What if those inefficiencies were eradicated?
What if the delays between specifying what you want and seeing it materialise were reduced from weeks or months to mere hours or even minutes?
This is precisely the promise of AI-driven code generation. It’s not just about writing code faster; it’s about transforming the entire development lifecycle into a real-time, dynamic process that aligns perfectly with user expectations.
The Death of the Project Management Superstructure
The painstakingly built superstructure that the software industry relies on today is about to be made irrelevant by AI’s capacity for speed.
Project managers, AGILE coaches, sprint planning sessions, retrospectives, and the myriad processes designed to mitigate delays in software development will become increasingly obsolete. Why? Because they were always coping mechanisms for an underlying problem that AI is now solving.

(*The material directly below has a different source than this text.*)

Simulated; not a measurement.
{"formula": "HfGe2", "space_group": "P6_222", "property": "plasma frequency and Fermi velocity", "method": {"name": "r²SCAN", "program": "The DFT code and BoltzTraP2 26.3.1", "known_error": "In our tests on 28 metals, its plasma frequencies missed the measured ones by 13% in the median and were mostly too high, most of all in the magnets Fe and FeSn, at 1.7 and 2.6 times the measured."}, "notes": ["BoltzTraP2 interpolated the bands from 126 irreducible k-points. The sums over the Fermi surface are at 300 K, without spin–orbit coupling. The plasma frequency is Drude's, unscreened. All electrons are taken to have one mean free path λ, which isn't calculated. Correlations that make electrons heavier are left out."], "values": {"plasma_frequency_eV": 5.28, "rms_fermi_velocity_1e5_m_per_s": 7.53, "resistivity_times_mean_free_path_1e-16_ohm_m2": 13.7, "lowest_plasma_frequency_eV": 4.99, "highest_plasma_frequency_eV": 5.42, "resistivity_times_mean_free_path_along_best_axis_1e-16_ohm_m2": 12.8, "resistivity_times_mean_free_path_along_worst_axis_1e-16_ohm_m2": 15.9}, "structure": {"cell": {"a": 5.103, "c": 7.015}, "sites": [["Hf", "3c", 0.5, 0, 0], ["Ge", "6i", 0.1644, 0.3288, 0]], "relaxed_in": "r²SCAN", "starting_structure": "a calculated one from the Alexandria database"}, "ground_state": {"method": "r²SCAN", "program": "dft", "energy_above_hull_meV_per_atom": 64, "magnetic_order": "none"}, "notes_on_the_results": {"notes": ["The plasma frequency is 5.42 eV in the ab plane and 4.99 along c, with a root mean square of 5.28. On their own k-mesh, these sums have 0.33 states per eV and atom at the Fermi level.", "The resistivity times λ is 12.8 × 10⁻¹⁶ Ω m² in the ab plane and 15.9 along c, with a harmonic mean of 13.7.", "The remaining notes are on the crystal's structure and ground state.", "The crystal lies 64 meV per atom above another structure of this formula, a measured one (COD 2310673) in space group Cmcm."]}, "run_times": {"this_property": ["r²SCAN single point with band energies, 2 runs (9 atoms, 384 k-points): 23 s (bands at 48 k-points) and 33 s (bands at 126 k-points) on 4 vCPUs (AMD EPYC).", "r²SCAN single point with band energies (9 atoms, 384 k-points, bands at 320 k-points): 23 s on 16 vCPUs (AMD EPYC).", "BoltzTraP2, band interpolation and Boltzmann transport, 2 runs (9 atoms, 4 bands): 8 s (48 irreducible k-points) and 8 s (126 irreducible k-points) on 4 vCPUs (Intel Xeon).", "Together these used 11 vCPU-minutes."]}}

AI doesn’t just generate code; it does so in a way that facilitates instant feedback loops. This ability to respond to user requirements in real-time shifts the emphasis from planning and process to creation and iteration. Imagine a scenario where an end user can articulate their needs in natural language, and within moments, they’re presented with a functional prototype to interact with. The AI refines the software based on immediate feedback, creating an environment of continuous, on-the-spot evolution.
As this transformation takes hold, the industry will witness the collapse of the management structures that were designed to bridge the chasm between slow developers and impatient users.
CEOs must recognise that the tipping point is here, and any delay in adapting to this new reality will mean falling behind the competition.
The Enormous Burden of the Current Paradigm
The burden of slowness extends far beyond coding inefficiencies. It permeates every aspect of project management, communication, and collaboration.
Entire industries have been built around the problem of slow software delivery—consultancies, certification programs, productivity tools, and training seminars—all aiming to optimise processes that are fundamentally flawed because they are anchored in a paradigm of delay.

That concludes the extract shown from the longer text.